Wikipedia's entry on Big Data begins:
“In information technology, big data is a loosely-defined term used to describe data sets so large and complex that they become awkward to work with using on-hand database management tools.”
This isn't a particularly satisfactory answer, and not simply because it is both self-referrential and vacuous.
Okay, maybe that is the reason. Regardless, everyone reading this deserves a more informative answer.
To that end, the talk will start off with a mercifully brief operational definition of Big Data. We will then look at a few examples that would appear to fit this definition, and why they are generally recognized as being “big data challenged” when “traditional database technology” is applied.
The bulk of the talk, then, will consist of a description, explanation and cross comparison of the three primary approaches to Big Data, namely:
1) Parallel, shared-nothing, (columnar), database clusters
2) Distributed key/value stores (nosql)
3) Map/Reduce (Hadoop) implementations
Questions will be welcome at any time during the talk. In fact, if you have any burning ones up front, you are welcome to submit them beforehand and, time permitting, they will addressed during the course of the talk.

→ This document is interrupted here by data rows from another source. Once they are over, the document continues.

Relaxed surfaces of Zr3MnNbMoGe3 (Immm)

Miller indices refer to the conventional cell with roughly a = 3.8 Å, b = 11.7 Å, c = 14.7 Å. A slab's termination, or an adsorbate's site, needn't be the most stable one. Unless it was free, the lattice is the bulk crystal's, which may come from another functional.

A (001) slab (12 Ge, 4 Mn, 4 Mo, 4 Nb and 12 Zr atoms), relaxed in r2SCAN:
36
Lattice="3.7481 0 0 0 11.7235 0 0 0 27.5013" pbc="T T F"
Zr 1.874 1.945 7.765
Zr 1.874 5.862 7.822
Zr 1.874 9.779 7.765
Ge 0 0 8.141
Ge 0 3.929 8.057
Ge 0 7.795 8.057
Mn 1.874 0 10.118
Nb 0 2.008 10.08
Mo 1.874 3.991 10.091
Mo 1.874 7.732 10.091
Nb 0 9.715 10.08
Mn 0 5.862 10.188
Ge 0 0 12.002
Ge 0 3.936 12.052
Ge 0 7.788 12.052
Zr 1.874 1.971 12.628
Zr 1.874 9.752 12.628
Zr 1.874 5.862 12.654
Zr 0 0 14.847
Zr 0 3.89 14.873
Zr 0 7.833 14.873
Ge 1.874 1.926 15.449
Ge 1.874 9.798 15.449
Ge 1.874 5.862 15.499
Mn 1.874 0 17.313
Mo 0 1.871 17.41
Nb 1.874 3.853 17.421
Mn 0 5.862 17.383
Nb 1.874 7.87 17.421
Mo 0 9.853 17.41
Ge 1.874 1.933 19.444
Ge 1.874 5.862 19.359
Ge 1.874 9.79 19.444
Zr 0 0 19.679
Zr 0 3.917 19.736
Zr 0 7.807 19.736

Relaxed crystal structures

U2GaAl3 (R-3m), relaxed in r2SCAN:
{"group": "R-3m", "cell": {"a": 5.572, "c": 12.84}, "sites": [["U", "6c", 0, 0, 0.3936], ["Ga", "3a", 0, 0, 0], ["Al", "9d", 0.5, 0, 0.5]]}

Hf2PdAl3 (P63/mmc), relaxed in r2SCAN:
{"group": "P6_3/mmc", "cell": {"a": 5.304, "c": 8.315}, "sites": [["Hf", "4f", "1/3", "2/3", 0.0672], ["Pd", "2a", 0, 0, 0], ["Al", "6h", 0.8304, 0.6608, 0.25]]}

Ti2NiAl3 (P63/mmc), relaxed in r2SCAN:
{"group": "P6_3/mmc", "cell": {"a": 5.121, "c": 7.831}, "sites": [["Ti", "4f", "1/3", "2/3", 0.0658], ["Ni", "2a", 0, 0, 0], ["Al", "6h", 0.8325, 0.665, 0.25]]}

U2Al3Si (R-3m), relaxed in r2SCAN:
{"group": "R-3m", "cell": {"a": 5.417, "c": 13.319}, "sites": [["U", "6c", 0, 0, 0.3768], ["Al", "9d", 0.5, 0, 0.5], ["Si", "3a", 0, 0, 0]]}

Gd2AgAl3 (Pmm2), relaxed in r2SCAN:
{"group": "Pmm2", "cell": {"a": 3.552, "b": 4.615, "c": 7.968}, "sites": [["Gd", "1a", 0, 0, 0], ["Gd", "1b", 0, 0.5, 0.4941], ["Ag", "1c", 0.5, 0, 0.6656], ["Al", "1c", 0.5, 0, 0.3327], ["Al", "1d", 0.5, 0.5, 0.1616], ["Al", "1d", 0.5, 0.5, 0.8287]]}

Ti2PdAl3 (P63/mmc), relaxed in r2SCAN:
{"group": "P6_3/mmc", "cell": {"a": 5.205, "c": 8.049}, "sites": [["Ti", "4f", "1/3", "2/3", 0.0685], ["Pd", "2a", 0, 0, 0], ["Al", "6h", 0.8295, 0.659, 0.25]]}

Relaxed crystal structures

HfTe4Cl6 (P-1), relaxed in r2SCAN+D4:
{"group": "P-1", "cell": {"a": 6.782, "b": 6.789, "c": 8.004, "alpha": 73.79, "beta": 76.4, "gamma": 84.72}, "sites": [["Hf", "1a", 0, 0, 0], ["Te", "2i", 0.2774, 0.6822, 0.4504], ["Te", "2i", 0.492, 0.5872, 0.708], ["Cl", "2i", 0.1214, 0.6447, 0.1131], ["Cl", "2i", 0.2115, 0.0145, 0.7002], ["Cl", "2i", 0.2746, 0.1295, 0.0822]]}

RhTeCl (C2/m), relaxed in r2SCAN+D4:
{"group": "C2/m", "cell": {"a": 13.112, "b": 3.67, "c": 6.666, "beta": 118.53}, "sites": [["Rh", "4i", 0.2514, 0, 0.2469], ["Te", "4i", 0.1346, 0, 0.4661], ["Cl", "4i", 0.3676, 0, 0.0357]]}

Te3Cl2 (P2/c), relaxed in r2SCAN+D4:
{"group": "P2/c", "cell": {"a": 5.723, "b": 7.949, "c": 8.176, "beta": 108.74}, "sites": [["Te", "2e", 0, 0.1255, 0.25], ["Te", "4g", 0.2808, 0.3622, 0.1305], ["Cl", "4g", 0.724, 0.1582, 0.9421]]}

Te3Cl2 (C2221), relaxed in r2SCAN+D4:
{"group": "C222_1", "cell": {"a": 7.141, "b": 11.217, "c": 8.729}, "sites": [["Te", "4b", 0, 0.1697, 0.25], ["Te", "8c", 0.2626, -0.0051, 0.3508], ["Cl", "8c", 0.8135, 0.1611, 0.4943]]}

TeCl2 (Pnn2), relaxed in r2SCAN+D4:
{"group": "Pnn2", "cell": {"a": 4.078, "b": 10.798, "c": 4.064}, "sites": [["Te", "2a", 0, 0, 0.43], ["Cl", "4c", 0.2206, 0.1436, 0.0301]]}

Te2Cl (C2/m), relaxed in r2SCAN+D4:
{"group": "C2/m", "cell": {"a": 13.337, "b": 3.996, "c": 8.54, "beta": 121.31}, "sites": [["Te", "4i", 0.0562, 0, 0.1964], ["Te", "4i", 0.4181, 0, 0.2347], ["Cl", "4i", 0.8053, 0, 0.3298]]}

GaTeCl (P63mc), relaxed in r2SCAN+D4:
{"group": "P6_3mc", "cell": {"a": 4.089, "c": 12.772}, "sites": [["Te", "2a", 0, 0, 0], ["Ga", "2b", "1/3", "2/3", 0.0931], ["Cl", "2b", "1/3", "2/3", 0.2613]]}

Relaxed surfaces of La2O2CN2 (P-3m1)

Miller indices refer to the conventional cell with roughly a = 4.0 Å, c = 8.4 Å. A slab's termination, or an adsorbate's site, needn't be the most stable one. Unless it was free, the lattice is the bulk crystal's, which may come from another functional.

A (10-11) slab (4 C, 8 La, 8 N and 8 O atoms), relaxed in r2SCAN+rVV10:
28
Lattice="3.9834 0 0 1.9917 9.0632 0 0 0 26.9338" pbc="T T F"
O 1.992 6.94 7.988
N 1.992 1.597 8.547
La 3.983 5.845 8.637
C 1.992 2.807 8.751
N 1.992 4.02 8.981
La 1.992 8.987 8.985
O 3.983 7.93 9.752
O 3.983 5.378 10.971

Admittedly this is an ambitious agenda, but since the talk will be completely devoid of Powerpoint animations and sound effects, that extra time can be put to effective use.

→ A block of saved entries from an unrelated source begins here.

Relaxed structures: LaNi2Si

In LaNi2Si, every Ni atom was replaced by Fe, Co or Cu. Each began in the structure of LaNi2Si, and the atoms and the lattice relaxed within its symmetry.

LaNi2Si (R-3m), relaxed in rVV10 (VASP):
{"group": "R-3m", "cell": {"a": 4.044, "c": 15.158}, "sites": [["La", "3a", 0, 0, 0], ["Ni", "6c", 0, 0, 0.1989], ["Si", "3b", 0, 0, 0.5]]}

LaNi2Si (R-3m), relaxed in HISS (our DFT code):
{"group": "R-3m", "cell": {"a": 4.01, "c": 14.804}, "sites": [["La", "3a", 0, 0, 0], ["Ni", "6c", 0, 0, 0.1967], ["Si", "3b", 0, 0, 0.5]]}

LaNi2Si (R-3m), relaxed in HSE06 (our DFT code):
{"group": "R-3m", "cell": {"a": 4.011, "c": 14.877}, "sites": [["La", "3a", 0, 0, 0], ["Ni", "6c", 0, 0, 0.1973], ["Si", "3b", 0, 0, 0.5]]}

LaFe2Si (R-3m), spin-polarized, relaxed in rVV10 (VASP):
{"group": "R-3m", "cell": {"a": 4.104, "c": 15.422}, "sites": [["Fe", "6c", 0, 0, 0.1843], ["La", "3a", 0, 0, 0], ["Si", "3b", 0, 0, 0.5]]}

LaFe2Si (R-3m), spin-polarized, relaxed in HISS (our DFT code) (doubtful):
{"group": "R-3m", "cell": {"a": 4.221, "c": 15.732}, "sites": [["Fe", "6c", 0, 0, 0.1896], ["La", "3a", 0, 0, 0], ["Si", "3b", 0, 0, 0.5]]}

LaFe2Si (R-3m), spin-polarized, relaxed in HSE06 (our DFT code) (doubtful):
{"group": "R-3m", "cell": {"a": 4.201, "c": 15.65}, "sites": [["Fe", "6c", 0, 0, 0.1885], ["La", "3a", 0, 0, 0], ["Si", "3b", 0, 0, 0.5]]}

LaCo2Si (R-3m), relaxed in r2SCAN (our DFT code):
{"group": "R-3m", "cell": {"a": 3.996, "c": 14.946}, "sites": [["Co", "6c", 0, 0, 0.1906], ["La", "3a", 0, 0, 0], ["Si", "3b", 0, 0, 0.5]]}

LaCo2Si (R-3m), relaxed in rVV10 (VASP):
{"group": "R-3m", "cell": {"a": 4.027, "c": 15.096}, "sites": [["Co", "6c", 0, 0, 0.1939], ["La", "3a", 0, 0, 0], ["Si", "3b", 0, 0, 0.5]]}

LaCo2Si (R-3m), relaxed in HISS (our DFT code):
{"group": "R-3m", "cell": {"a": 4.008, "c": 14.359}, "sites": [["Co", "6c", 0, 0, 0.1924], ["La", "3a", 0, 0, 0], ["Si", "3b", 0, 0, 0.5]]}

LaCo2Si (R-3m), relaxed in HSE06 (our DFT code):
{"group": "R-3m", "cell": {"a": 4.008, "c": 14.519}, "sites": [["Co", "6c", 0, 0, 0.1924], ["La", "3a", 0, 0, 0], ["Si", "3b", 0, 0, 0.5]]}

LaCu2Si (R-3m), relaxed in r2SCAN (our DFT code):
{"group": "R-3m", "cell": {"a": 4.091, "c": 15.341}, "sites": [["Cu", "6c", 0, 0, 0.1984], ["La", "3a", 0, 0, 0], ["Si", "3b", 0, 0, 0.5]]}

LaCu2Si (R-3m), relaxed in HISS (our DFT code):
{"group": "R-3m", "cell": {"a": 4.126, "c": 15.245}, "sites": [["Cu", "6c", 0, 0, 0.1984], ["La", "3a", 0, 0, 0], ["Si", "3b", 0, 0, 0.5]]}

LaCu2Si (R-3m), relaxed in HSE06 (our DFT code):
{"group": "R-3m", "cell": {"a": 4.13, "c": 15.237}, "sites": [["Cu", "6c", 0, 0, 0.1992], ["La", "3a", 0, 0, 0], ["Si", "3b", 0, 0, 0.5]]}

LaCu2Si (R-3m), held on the lattice of LaNi2Si, relaxed in r2SCAN (our DFT code):
{"group": "R-3m", "cell": {"a": 3.984, "c": 15.154}, "sites": [["Cu", "6c", 0, 0, 0.2006], ["La", "3a", 0, 0, 0], ["Si", "3b", 0, 0, 0.5]]}

LaCu2Si (R-3m), held on the lattice of LaNi2Si, relaxed in PBEsol (our DFT code):
{"group": "R-3m", "cell": {"a": 3.972, "c": 14.874}, "sites": [["Cu", "6c", 0, 0, 0.2018], ["La", "3a", 0, 0, 0], ["Si", "3b", 0, 0, 0.5]]}

LaCu2Si (R-3m), held on the lattice of LaNi2Si, relaxed in rVV10 (VASP):
{"group": "R-3m", "cell": {"a": 4.044, "c": 15.158}, "sites": [["Cu", "6c", 0, 0, 0.2029], ["La", "3a", 0, 0, 0], ["Si", "3b", 0, 0, 0.5]]}

LaCu2Si (R-3m), held on the lattice of LaNi2Si, relaxed in HISS (our DFT code):
{"group": "R-3m", "cell": {"a": 4.01, "c": 14.802}, "sites": [["Cu", "6c", 0, 0, 0.2011], ["La", "3a", 0, 0, 0], ["Si", "3b", 0, 0, 0.5]]}

LaCu2Si (R-3m), held on the lattice of LaNi2Si, relaxed in HSE06 (our DFT code):
{"group": "R-3m", "cell": {"a": 4.011, "c": 14.878}, "sites": [["Cu", "6c", 0, 0, 0.2018], ["La", "3a", 0, 0, 0], ["Si", "3b", 0, 0, 0.5]]}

Howie Rosenshine has spent more years in “the industry” than he cares to admit. He also has a Masters degree in Computer Science from Penn, where his interests were functional programming and databases. (This he is perfectly happy to admit.)
His formative years included working with device control and assembly language and Logic Programming/Knowledge Representation (Prolog).
He has spent the bulk of his career at Sun Microsystems (including, Oracle), where he was a Software Consultant (Unix/C) and a Systems Engineer. Sun was a wonderful place to work for many years; this included industries such as Wall Street/Finance, PharmChem and Defense (contractors and integrators). He spent the latter part of this time primarily in support of the Intelligence Community working for...oops, that was almost a no-no.
Howie is also the inventor of the Shovelution (shovelution.com), which is both patented and public. Other inventions include an optimal resistance exercise machine and a web search augmentation algorithm that one of his (very few) beta testers has dubbed “SBE” for Search by Example. These two are neither public nor patented...yet. It is true, of course, that neither the name “Search by Example” nor the concept is new, but this algorithm is notable in that it actually works.
Finally, Howie has a Black Belt in Bull Sigma, a paradigm invented by Nathan Myhrvold, that both corporations and individuals alike can use to effectively inflate their otherwise mediocre credentials and accomplishments.